MON-002 critical general

Database performance monitoring

Slow query logging enabled with reasonable threshold. Query analysis tooling available (pg_stat_statements, Performance Schema, etc.). Dashboard or report exists showing slow queries, OR audit record shows regular review.

Question to ask

"When did you last look at your slow query log?"

Verification guide

Severity: Critical

Check automatically:

  1. Verify slow query logging is enabled:

    PostgreSQL:

    -- Check slow query threshold
    SHOW log_min_duration_statement;
    -- Should return a value (e.g., 1000 for 1 second), not -1 (disabled)
    
    -- Check if pg_stat_statements is enabled
    SELECT * FROM pg_extension WHERE extname = 'pg_stat_statements';
    
    -- Verify it's collecting data
    SELECT count(*) FROM pg_stat_statements;
    

    MySQL:

    -- Check slow query log status
    SHOW VARIABLES LIKE 'slow_query_log';
    -- Should be ON
    
    SHOW VARIABLES LIKE 'long_query_time';
    -- Should be set (e.g., 1 or 2 seconds)
    
    -- Check Performance Schema
    SHOW VARIABLES LIKE 'performance_schema';
    -- Should be ON
    

    Cloud SQL (GCP):

    # Check query insights enabled
    gcloud sql instances describe INSTANCE_NAME --format='json' | jq '.settings.insightsConfig'
    

    RDS (AWS):

    # Check Performance Insights enabled
    aws rds describe-db-instances --db-instance-identifier INSTANCE_ID --query 'DBInstances[].PerformanceInsightsEnabled'
    
    # Check parameter group for slow query settings
    aws rds describe-db-parameters --db-parameter-group-name PARAM_GROUP --query 'Parameters[?ParameterName==`slow_query_log`]'
    
  2. Check for query analysis tooling:

    # Look for query analysis tools in codebase
    grep -riE "pg_stat_statements|performance_schema|query.*(insight|analysis|monitor)" . --include="*.yml" --include="*.yaml" --include="*.json" --include="*.tf" 2>/dev/null
    
    # Check for APM with DB tracing
    grep -riE "datadog.*trace|newrelic.*transaction|apm.*database" . --include="*.yml" --include="*.yaml" --include="*.json" 2>/dev/null
    
  3. Verify dashboard or audit record exists:

    # Look for references to slow query dashboards/reports
    grep -riE "slow.*(query|queries).*dashboard|query.*performance.*report|database.*performance" . --include="*.md" 2>/dev/null
    

Ask user for evidence: "Slow query logging must have a dashboard/report OR audit record showing regular review.

Please provide ONE of:

  1. Dashboard: Screenshot of slow query dashboard (Datadog, CloudWatch, GCP Query Insights, pgAdmin, etc.)
  2. Report: Recent slow query report or analysis document
  3. Audit record: Evidence of recent slow query review (ticket, meeting notes, commit fixing slow query)

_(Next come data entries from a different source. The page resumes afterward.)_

Estimates for ideal, clean interfaces

Compound  Method  Remark  Ideal work of separation [J/m2]
Y$_4$C$_5$(010)/Tm(0001) interface  estimated r²SCAN+rVV10  -  3.01
CuTe(001)/KI(110) interface  estimated r²SCAN+rVV10  this method failed a lab check: work of separation  0.17
YP(100)/Pd$_2$B(010) interface  estimated r²SCAN+rVV10  -  1.81
Cmcm TiSi2(001) on P4/nmm LiOH(001)  estimated r²SCAN+rVV10  this method failed a lab check: work of separation  0.43
Be(0001) on C(0001) (graphite structure)  estimated r²SCAN+rVV10  this method failed its lab check  0.34
YB$_6$(110)/AlInAs$_2$(112) [zincblende (110)] interface  estimated r²SCAN+rVV10  this method failed a lab check: work of separation  1.58
MoC(11-20)/WSi$_2$(101) interface  estimated r²SCAN+rVV10  -  3.4
Na(110) on TiO2(101) (anatase structure)  estimated r²SCAN+rVV10  this method failed a lab check: a work of adhesion's change between two substrates  1.13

When was the last time slow queries were reviewed and acted upon?"

Cross-reference with:

  • DB-001 (Connection pooling) - slow queries exhaust connection pools
  • MON-001 (Infrastructure metrics) - DB CPU metrics may indicate query issues

Pass criteria:

  • Slow query logging is enabled with reasonable threshold
  • Query analysis tool/extension available (pg_stat_statements, Performance Schema, etc.)
  • Dashboard exists showing slow queries, OR
  • Audit record shows regular review of slow query data
  • Evidence of queries being optimized based on findings

Fail criteria:

  • Slow query logging disabled
  • No query analysis capability
  • Logging enabled but no dashboard/report
  • No evidence anyone reviews slow query data
  • Last review was > 3 months ago

Evidence to capture:

  • Slow query threshold setting
  • Query analysis tool in use
  • Dashboard screenshot OR audit record
  • Date of last slow query review
  • Examples of queries optimized (if available)

Section

12. Monitoring

Observability